Source extract:
Attach an additional linear layer to predict the four bounding box offsets.

Define the loss calculations for each of the two outputs (one to predict class and the other to predict the four bounding box offsets).
Train the model that predicts both the class of region proposal and the four bounding box offsets.

Execute the following code. We will continue coding from where we ended in the preceding section:

Define a VGG backbone:

vgg_backbone = models.vgg16(pretrained=True)
vgg_backbone.classifier = nn.Sequential()
for param in vgg_backbone.parameters():
    param.requires_grad = False
vgg_backbone.eval().to(device)

Define the RCNN network module:

Define the class:

class RCNN(nn.Module):
    def __init__(self):
        super().__init__()

Define the backbone (self.backbone) and how we calculate the class score (self.cls_score) and the bounding box offset values (self.bbox):

        feature_dim = 25088
        self.backbone = vgg_backbone
        self.cls_score = nn.Linear(feature_dim, 
                                    len(label2target))
        self.bbox = nn.Sequential(
                          nn.Linear(feature_dim, 512),
                          nn.ReLU(),
                          nn.Linear(512, 4),
                          nn.Tanh(),
                        )

Define the loss functions corresponding to class prediction (self.cel) and bounding box offset regression (self.sl1):

        self.cel = nn.CrossEntropyLoss()
        self.sl1 = nn.L1Loss()

Define the feed-forward method where we pass the image through a VGG backbone (self.backbone) to fetch features (feat), which are further passed through the methods corresponding to classification and bounding box regression to fetch the probabilities across classes (cls_score) and the bounding box offsets (bbox):

    def forward(self, input):
        feat = self.backbone(input)
        cls_score = self.cls_score(feat)
        bbox = self.bbox(feat)
        return cls_score, bbox

Define the function to calculate loss (calc_loss). Note that we do not calculate regression loss corresponding to offsets if the actual class is of the background:

    def calc_loss(self, probs, _deltas, labels, deltas):
        detection_loss = self.cel(probs, labels)
        ixs, = torch.where(labels != 0)
        _deltas = _deltas[ixs]
        deltas = deltas[ixs]
        self.lmb = 10.0
        if len(ixs) > 0:
            regression_loss = self.sl1(_deltas, deltas)

Problem requirements: In the RCNN network text above, what value is feature_dim set to?

Records provided:
Simulation summary

[transition-state theory on HSE06-D3(BJ)//r2SCAN+rVV10] α-cristobalite SiO2(101) with 4.9 single silanols per nm², etch step (*O)3Si(SH) + HF(g) → (*O)2SiF(SH) + *OH (HF breaking the Si-O back bond), 1.63 nm² cell (remark: r2SCAN+rVV10 missed its lab check on barriers): log₁₀ of the barrier-crossing rate (s⁻¹ per free site) from the gas phase at 25 °C and 1 Torr = -12.8, log₁₀ of the barrier-crossing rate (s⁻¹ per free site) from the gas phase at 250 °C and 1 Torr = -6.4, log₁₀ of the barrier-crossing rate (s⁻¹ per free site) from the gas phase at 600 °C and 1 Torr = -3.0, common logarithm of the rate coefficient in s⁻¹ for crossing the barrier from the adsorbed state at 25 °C = -11.2, common logarithm of the rate coefficient in s⁻¹ for crossing the barrier from the adsorbed state at 250 °C = -1.3, common logarithm of the rate coefficient in s⁻¹ for crossing the barrier from the adsorbed state at 600 °C = 3.9
[PBEsol + Boltzmann transport with a constant mean free path] LiYCu2P2 (P-3m1), r2SCAN structure (remark: the same calculation in r2SCAN missed its lab check): Hall carrier density at 295 K from the absolute value of the average Hall coefficient = 0.713 ×10²² cm⁻³, ratio of Hall mobility to mean free path (in nm) at 295 K = 1.40 cm2/V·s
[HSE06 (relaxed in HSE06)] substitutional nitrogen impurity (N_O) in amorphous InGaZnO4, at an O site originally bonded to Zn at 1.92 Å, Zn at 1.95 Å, In at 2.09 Å, Zn at 2.22 Å (remark: a learned potential made the glass; not checked against measurements, and a related check on crystals missed; one site in one model): effective electron–electron correlation energy U = 0.40 eV
[HSE06 ΔSCF on r2SCAN+rVV10 geometries] surface-hydroxylated (0001) α-Al2O3 (areal density of bridging OH = 15.3 nm⁻²), Al atom (bonded to C and 2 Cl, and to O of the surface) of intact adsorbed AlMeCl2, coverage 0.73 per nm² (remark: its lab check passed, but had no case like this; its calibration, in a metal, may not carry over): Al 2p3/2 core-electron binding energy (CEBE) from the adsorbate-free substrate's vacuum level on a scale anchored to one measured line = 78.62 eV
[r2SCAN+rVV10 on r2SCAN geometries] extra Mo atom in hydrogenated amorphous silicon carbide (SiC:H) with 42% H, mean over cells' lowest sites (remark: not checked against measurements; the glass is a bond-switching model; inside a band): (+2/+1) defect level above the top of the valence band = -0.02 eV
[RPBE] N2H4 adsorbed on a bare CoSi2(111) slab with a Si-Co-Si surface trilayer, coverage 0.91 per nm², intact: shortest N-Si bond length between adsorbate and surface = 2.01 angstrom
[DD-RSH-CAM] zinc-blende GaAs (F-43m), Sb on Ga's site: d_min(Sb–As), q = +2 = 2.58 angstrom, Sb displacement from the ideal lattice site, charge state +2 = 0.05 angstrom, d_min(Sb–As), q = +1 = 2.62 angstrom, Sb displacement from the ideal lattice site, charge state +1 = 0.10 angstrom, d_min(Sb–As), q = 0 = 2.63 angstrom, Sb displacement from the ideal lattice site, charge state 0 = 0.76 angstrom
[ωB97X-D3(BJ)] gaseous BCl2(Me-amd), name: dichloro(N,N'-dimethylacetamidinato)borane: ZPVE = 3.805 eV
[r2SCAN+rVV10] freestanding (110)-oriented HfO2 thin film 8 cation layers thick, cut from the ferroelectric orthorhombic Pca2_1 phase, polar axis c, with 1 × (3 O replaced by 2 N) on each face per 36 Å² cell (remark: not checked against measurements): expansion (+) or contraction (−) of the 1–2 cation layer spacing relative to bulk (numbering starts at the outermost layer, both faces averaged) = -15.1 %, expansion (+) or contraction (−) of the 2–3 cation layer spacing relative to bulk (numbering starts at the outermost layer, both faces averaged) = 2.4 %, expansion (+) or contraction (−) of the 3–4 cation layer spacing relative to bulk (numbering starts at the outermost layer, both faces averaged) = 0.4 %, expansion (+) or contraction (−) of the 4–5 cation layer spacing relative to bulk (numbering starts at the outermost layer, both faces averaged) = -0.1 %
[harmonic transition-state theory on rev-vdW-DF2] scission of surface-bound CCHCHCO into surface-bound CHCHC and CO on Ru(0001) (remark: this method missed its lab check on barriers; the saddle is mainly another motion than the bond's breaking): log10 of the forward rate coefficient in s⁻¹ at 200 °C = 5.0, log10 of the forward rate coefficient in s⁻¹ at 300 °C = 6.5, log10 of the forward rate coefficient in s⁻¹ at 400 °C = 7.5, log10 of the reverse rate coefficient in s⁻¹ per surface site at 300 °C, for unit coverages of the reacting species = 2.2
[DFT-HSE06] a C dangling bond (backed by three Si) near the interface of SiO2 on the polar faces of 4H-SiC (model 4), 1.0 Å into the 4H-SiC from interface 2, the C face, (000-1), of 4H-SiC against SiO2 (remark: one site in one model): net spin moment, q = 0 = 1 μB, shortest bond distance from the C atom, to a neighbouring Si, charge state 0 = 1.834 angstrom, intrinsic atomic orbital (IAO) partial charge of C in charge state 0 = -0.84 e, largest atomic Hirshfeld spin population, on C, charge state 0 = 0.59 μB
[r2SCAN ΔSCF on r2SCAN+rVV10 geometries] Mo(110), with half a layer of O in threefold hollows (2×1), surface O atom (bonded to 3 Mo, and to In of the adsorbate; level with the adsorbate-free surface's top heavy atom) beside intact adsorbed InMe3, coverage 0.89 per nm² (remark: its lab check passed, but had no case like this; at best metastable, as a reacted form is lower): oxygen 1s electron binding energy below the Fermi level after calibration against a single experimental peak = 530.37 eV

Exercise solution: 25088